NathanE has already effectively said as much: Agile is nothing new. Labelling it as Agile is the new thing. The whole "Agile movement" is just the publication of what effective teams were already doing. In the mid to late 90s various folk noticed they were more effective than others and so they started to share their ideas. Other people wanted more and more info, thus these folk decided to start publishing their thoughts and practices - voila, Agile, XP, Scrum, etc.
This is a pretty big over-simplification but that's about it. There's nothing really new about Agile that really good teams weren't already doing.
There are however many misconceptions. "lazy" is certainly not something Agile developers are. "Being Agile" is *HARD* work.
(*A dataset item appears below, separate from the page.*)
Calculations on ordered BeTe₀.₅S₀.₅ (I4̄2d) with r²SCAN yield a ρ of 4.06 g cm⁻³, an energy above the lowest-energy combination of other phases of 72 meV atom⁻¹ and an energy of cohesion of 3.98 eV per atom. Calculations on RuLi₂O₃ (C2/m) with r²SCAN yield a ρ of 5.18 g cm⁻³, an energy above the lowest-energy combination of other phases of -7 meV atom⁻¹, an energy of cohesion of 4.71 eV per atom and an electronic DOS g(EF) of 0.02 per eV per atom. With r²SCAN, we obtain for Ti₂CoS₄ (C2/m) a ρ of 4.12 g cm⁻³, an energy above the lowest-energy combination of other phases of -4 meV atom⁻¹, an energy of cohesion of 5.04 eV per atom and an electronic DOS g(EF) of 0.38 per eV per atom. With r²SCAN, we obtain for Cu₅SrP₃ (Cmcm) a ρ of 6.11 g cm⁻³, an energy above the lowest-energy combination of other phases of -5 meV atom⁻¹, an energy of cohesion of 3.92 eV per atom and an electronic DOS g(EF) of 0.35 per eV per atom. With GGA-PBEsol, we obtain for CdLa₂Ge₃ (Pnma) a ρ of 6.95 g cm⁻³, an energy above the lowest-energy combination of other phases of 8 meV atom⁻¹ and an electronic DOS g(EF) of 0.19 per eV per atom. With r²SCAN, we obtain for Ga₂GeTe (I4̄2d) a ρ of 5.31 g cm⁻³, an energy above the lowest-energy combination of other phases of -20 meV atom⁻¹ and an energy of cohesion of 3.20 eV per atom. Calculations on GaNiGe (F4̄3m) with r²SCAN yield a ρ of 7.51 g cm⁻³, an energy above the lowest-energy combination of other phases of 30 meV atom⁻¹, an energy of cohesion of 4.06 eV per atom and an electronic DOS g(EF) of 0.33 per eV per atom. Calculations on KSbB₂O₆ (Cc) with r²SCAN yield a ρ of 3.75 g cm⁻³, an energy above the lowest-energy combination of other phases of -7 meV atom⁻¹ and an energy of cohesion of 5.50 eV per atom. Calculations on In₃Ni₉H₂ (P3̄m1) with r²SCAN yield a ρ of 9.42 g cm⁻³, an energy above the lowest-energy combination of other phases of 21 meV atom⁻¹, an energy of cohesion of 3.95 eV per atom and an electronic DOS g(EF) of 0.60 per eV per atom. With r²SCAN, we obtain for mu-Co₇Mo₆ a ρ of 9.84 g cm⁻³, an energy above the lowest-energy combination of other phases of 83 meV atom⁻¹, an energy of cohesion of 5.06 eV per atom and an electronic DOS g(EF) of 0.86 per eV per atom. Calculations on tetragonal Na₃PS₄ (P4̄2₁c) with r²SCAN yield a ρ of 2.22 g cm⁻³, an energy above the lowest-energy combination of other phases of -46 meV atom⁻¹ and an energy of cohesion of 3.36 eV per atom. Measurements on Na3PS4 (cubic, I-43m) find a density of 2.2 g/cm³ (approximate value). Calculations on rock-salt ThC (Fm3̄m) with r²SCAN yield a ρ of 10.51 g cm⁻³, an energy of cohesion of 7.19 eV per atom and an electronic DOS g(EF) of 0.395 per eV per atom. When it is measured, the density is 10.67 g/cm³ (NaCl type, X-ray density) and the cohesive energy is 1435 kJ/mol (heats of formation). With r²SCAN, we obtain for GdI₂Br (C2/m) a ρ of 4.52 g cm⁻³, an energy above the lowest-energy combination of other phases of 4 meV atom⁻¹ and an energy of cohesion of 3.75 eV per atom. Calculations on TaLi₇O₆ (R3) with r²SCAN yield a ρ of 4.21 g cm⁻³, an energy above the lowest-energy combination of other phases of 36 meV atom⁻¹ and an energy of cohesion of 4.94 eV per atom. With vdW-DF3-opt2, we obtain for SnAgCu (P6₃/mmc) a ρ of 8.97 g cm⁻³ and an electronic DOS g(EF) of 0.291 per eV per atom. Calculations on ScBi₂S₄Br (C2/m) with r²SCAN+rVV10 yield a ρ of 5.82 g cm⁻³, an energy above the lowest-energy combination of other phases of 1 meV atom⁻¹ and an energy of cohesion of 3.97 eV per atom. With r²SCAN, we obtain for Ba3Ta2O7 (I4/mmm) a ρ of 8.15 g cm⁻³, an energy of cohesion of 6.58 eV per atom and an electronic DOS g(EF) of 0.23 per eV per atom. Calculations on Tm₂O₂CN₂ (P3̄m1) with r²SCAN+rVV10 yield a ρ of 7.43 g cm⁻³ and an energy above the lowest-energy combination of other phases of -63 meV atom⁻¹. With r²SCAN, we obtain for NiVP (Pnma) a ρ of 6.67 g cm⁻³, an energy above the lowest-energy combination of other phases of -38 meV atom⁻¹, an energy of cohesion of 5.07 eV per atom and an electronic DOS g(EF) of 0.50 per eV per atom. Calculations on YAuIn (P-62m) with r²SCAN yield a ρ of 9.74 g cm⁻³, an energy above the lowest-energy combination of other phases of -75 meV atom⁻¹, an energy of cohesion of 4.18 eV per atom and an electronic DOS g(EF) of 0.34 per eV per atom. Calculations on ordered Ba₀.₈Ca₀.₂TiO₃ (P4/mmm) with r²SCAN yield a ρ of 5.69 g cm⁻³, an energy above the lowest-energy combination of other phases of 22 meV atom⁻¹ and an energy of cohesion of 6.44 eV per atom. Calculations on Cu₃Te₂S (Cmcm) with HSE06 yield a ρ of 6.05 g cm⁻³ and an energy above the lowest-energy combination of other phases of 17 meV atom⁻¹. With r²SCAN, we obtain for ordered CuTe₀.₂₅S₀.₇₅ (Pmn2₁) a ρ of 5.26 g cm⁻³, an energy above the lowest-energy combination of other phases of 36 meV atom⁻¹, an energy of cohesion of 3.54 eV per atom and an electronic DOS g(EF) of 0.69 per eV per atom. With r²SCAN, we obtain for ZrHf₃O (Cm) a ρ of 11.49 g cm⁻³, an energy above the lowest-energy combination of other phases of 59 meV atom⁻¹, an energy of cohesion of 6.67 eV per atom and an electronic DOS g(EF) of 0.53 per eV per atom. With r²SCAN, we obtain for Ni₃ZrGe₂ (C2/m) a ρ of 8.25 g cm⁻³, an energy above the lowest-energy combination of other phases of 16 meV atom⁻¹, an energy of cohesion of 5.11 eV per atom and an electronic DOS g(EF) of 0.51 per eV per atom. With r²SCAN+rVV10, we obtain for Ga4GeSb2Te (I-42m) a ρ of 5.49 g cm⁻³, an energy above the lowest-energy combination of other phases of 5 meV atom⁻¹ and an energy of cohesion of 3.25 eV per atom. Calculations on Cd₂SiO₄ (Pnma) with r²SCAN yield a ρ of 4.85 g cm⁻³, an energy above the lowest-energy combination of other phases of 47 meV atom⁻¹ and an energy of cohesion of 4.62 eV per atom. Calculations on In₃CuP₂Te₂ (P4̄m2) with r²SCAN+rVV10 yield a ρ of 5.46 g cm⁻³, an energy above the lowest-energy combination of other phases of 12 meV atom⁻¹ and an energy of cohesion of 3.35 eV per atom. With r²SCAN, we obtain for SrAl₉ZrO₁₈B (P6₃/m) a ρ of 4.24 g cm⁻³, an energy above the lowest-energy combination of other phases of 0 meV atom⁻¹ and an energy of cohesion of 6.55 eV per atom. Calculations on Ta₆Ca₃O₁₁ (P3̄m1) with r²SCAN+rVV10 yield a ρ of 8.79 g cm⁻³, an energy above the lowest-energy combination of other phases of 110 meV atom⁻¹ and an energy of cohesion of 7.19 eV per atom. With r²SCAN, we obtain for Sc3SeS2 (P-3m1) a ρ of 4.15 g cm⁻³, an energy above the lowest-energy combination of other phases of 47 meV atom⁻¹, an energy of cohesion of 5.43 eV per atom and an electronic DOS g(EF) of 0.53 per eV per atom. Calculations on Y2ScS3 (P-3m1) with r²SCAN+rVV10 yield a ρ of 4.46 g cm⁻³, an energy above the lowest-energy combination of other phases of 17 meV atom⁻¹, an energy of cohesion of 5.92 eV per atom and an electronic DOS g(EF) of 0.47 per eV per atom.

It takes discipline, dedication and passion. There's not much "downtime" in teams doing iterations/sprints (as the latter name suggests, working as close to flat out as possible for the duration of the iteration) and we are constantly learning, retrospecting, etc. We are perpetually trying to remove inefficiencies from our working lives. Documentation doesn't give much value when compared to the effort required to keep it up to date. More so in an agile environment because things can change so often and so frequently. Maintaining documentation would slow this down.
The "lack" of planning is a complete misnomer. The planning is now integral to everything we do, we just don't do it all upfront. Instead of planning in detail the next 6 months of work, then doing the 6 months of work, we roughly plan what we are going to do for the next fortnight, and then the detail planning happens as close to the moment you actually need that detail, so there is constant communication and collaboration between the developers and customers/product owners/stakeholders/people that actually want the software.
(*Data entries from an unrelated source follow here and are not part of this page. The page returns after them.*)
r2SCAN+rVV10 predicts that HfTiCu in I4mm has a density of 9.63 g/cm³, an energy above competing phases of 17 meV/atom, a cohesive energy of 5.36 eV/atom and a states at Fermi level of 0.49 per eV per atom.

DFT-r2SCAN gives Li2MoZn7 in Cmmm a density of 6.76 g/cm³, a cohesive energy of 2.01 eV/atom and a states at Fermi level of 0.245 per eV per atom.

r2SCAN+rVV10 gives P4O7S in Cm a density of 2.11 g/cm³, an energy above competing phases of 116 meV/atom and a cohesive energy of 4.78 eV/atom.

r2SCAN+rVV10 gives KNbS2 in P6_3/mmc a density of 4.09 g/cm³, an energy above competing phases of -20 meV/atom and a cohesive energy of 4.88 eV/atom.

r2SCAN+rVV10 predicts that Cs2ZnGeCl6 in R3m has a density of 3.08 g/cm³, an energy above competing phases of 85 meV/atom and a cohesive energy of 3.16 eV/atom.

r2SCAN+rVV10 gives SrZnH in Pnma a density of 4.17 g/cm³, an energy above competing phases of 115 meV/atom, a cohesive energy of 2.34 eV/atom and a states at Fermi level of 0.28 per eV per atom.

r2SCAN+rVV10 predicts that RbAu2NbS4 in I222 has a density of 5.53 g/cm³, an energy above competing phases of 62 meV/atom and a cohesive energy of 4.22 eV/atom.

r2SCAN+rVV10 predicts that BiInTe2 in R-3m has a density of 7.33 g/cm³, an energy above competing phases of 44 meV/atom, a cohesive energy of 2.84 eV/atom and a states at Fermi level of 0.03 per eV per atom.

rev-vdW-DF2 predicts that α-ZnCl2 has a density of 3.07 g/cm³ and an energy above competing phases of -665 meV/atom. Experiment gives it a density of 2.91 g/cm³ (α).

r2SCAN+rVV10 gives beta-BiI in C2/m a density of 6.85 g/cm³, an energy above competing phases of 12 meV/atom and a cohesive energy of 2.30 eV/atom.

DFT-r2SCAN predicts that Ag2BeTe2 in P-4m2 has a density of 6.73 g/cm³, an energy above competing phases of 146 meV/atom and a cohesive energy of 2.91 eV/atom.

DFT-PBEsol gives SrPd2Si2 in I4/mmm a density of 6.55 g/cm³ and a states at Fermi level of 0.57 per eV per atom.

r2SCAN+rVV10 predicts that Li3SbS3 in R3c has a density of 2.90 g/cm³, an energy above competing phases of 17 meV/atom and a cohesive energy of 3.50 eV/atom.

DFT-r2SCAN predicts that AgBa2O3 in Immm has a density of 6.55 g/cm³, an energy above competing phases of -46 meV/atom, a cohesive energy of 4.62 eV/atom and a states at Fermi level of 0.10 per eV per atom.

r2SCAN+rVV10 gives KSe in Immm a density of 2.74 g/cm³, an energy above competing phases of 34 meV/atom and a cohesive energy of 2.89 eV/atom.

DFT-r2SCAN predicts that HfAs in Fm-3m has a density of 10.70 g/cm³, an energy above competing phases of 94 meV/atom, a cohesive energy of 5.67 eV/atom and a states at Fermi level of 0.45 per eV per atom.

r2SCAN+rVV10 gives Ba2Hg in I4/mmm a density of 5.94 g/cm³, an energy above competing phases of -35 meV/atom, a cohesive energy of 2.17 eV/atom and a states at Fermi level of 1.00 per eV per atom.

DFT-r2SCAN predicts that SrZnSi2O6 in C2/c has a density of 4.35 g/cm³, an energy above competing phases of 26 meV/atom and a cohesive energy of 5.83 eV/atom.

DFT-r2SCAN gives Heusler HoPd2Pb a density of 12.27 g/cm³, an energy above competing phases of 18 meV/atom and a states at Fermi level of 0.46 per eV per atom.

r2SCAN+rVV10 gives cristobalite-type BAsO4 in I-4 a density of 3.71 g/cm³, an energy above competing phases of -52 meV/atom and a cohesive energy of 5.32 eV/atom. When BAsO4 (I-4) is measured, the density is 3.64 g/cm³.

r2SCAN+D4 predicts that TiGe2TeF6 in P1 (no spin) has a density of 3.86 g/cm³.

DFT-r2SCAN gives Na3YF6 in Pc a density of 3.27 g/cm³, an energy above competing phases of 54 meV/atom and a cohesive energy of 4.80 eV/atom.

DFT-r2SCAN predicts that kesterite-type Cu2HgGeS4 has a density of 5.50 g/cm³ and a cohesive energy of 3.34 eV/atom. When Cu2HgGeS4 (tetragonal, low-temperature modification, I-42m) is measured, the density is 5.5339 g/cm³ (X-ray density).

DFT-r2SCAN gives NaSr2SbO in Pmma a density of 4.47 g/cm³, an energy above competing phases of 28 meV/atom and a cohesive energy of 3.79 eV/atom.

DFT results

Within r2SCAN+U, Ca2FeOsO6 [R32] is found to have a density of 6.09 g/cm³ and an energy above competing phases of 36 meV/atom.
Within DFT (r2SCAN), Be6TiGe2O12 [P-1] is found to have a density of 3.62 g/cm³, an energy above competing phases of 29 meV/atom and a cohesive energy of 5.95 eV/atom.
NdScTe6 [Pm] was studied in r2SCAN+rVV10, where its density equals 6.15 g/cm³, its energy above competing phases equals 159 meV/atom and its states at Fermi level equals 0.43 per eV per atom.
Fe5RuBe4Si6 [I4/mmm] was studied in DFT (r2SCAN), where its density equals 6.06 g/cm³, its energy above competing phases equals 68 meV/atom, its cohesive energy equals 4.83 eV/atom and its states at Fermi level equals 0.05 per eV per atom.
Within DFT (r2SCAN), In3SnO6 [R-3] is found to have a density of 6.59 g/cm³, an energy above competing phases of 41 meV/atom and a cohesive energy of 4.52 eV/atom.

The pomp around Agile (pretty much the pinnacle of this is Google's offices) is usually just that. Pomp. But underneath it, you can see some clever designing. Each of those rooms is designed to be a concentrated hub for a small team to be able to work closely and to reduce distraction and disturbance from others. People also work more effectively when comfortable. Thus the comfy chairs, relaxed environment and lack of dress code.
People aren't machines. We don't work effectively in grid-layout offices compared to small pods for teams to operate in. Even this isn't new. People have been doing this since, well, forever. The grid-like office layouts are "new" - predominantly since the industrial age (and the wars because every adult had served) and business owners trying to keep people like they would machines/factory lines/soldiers.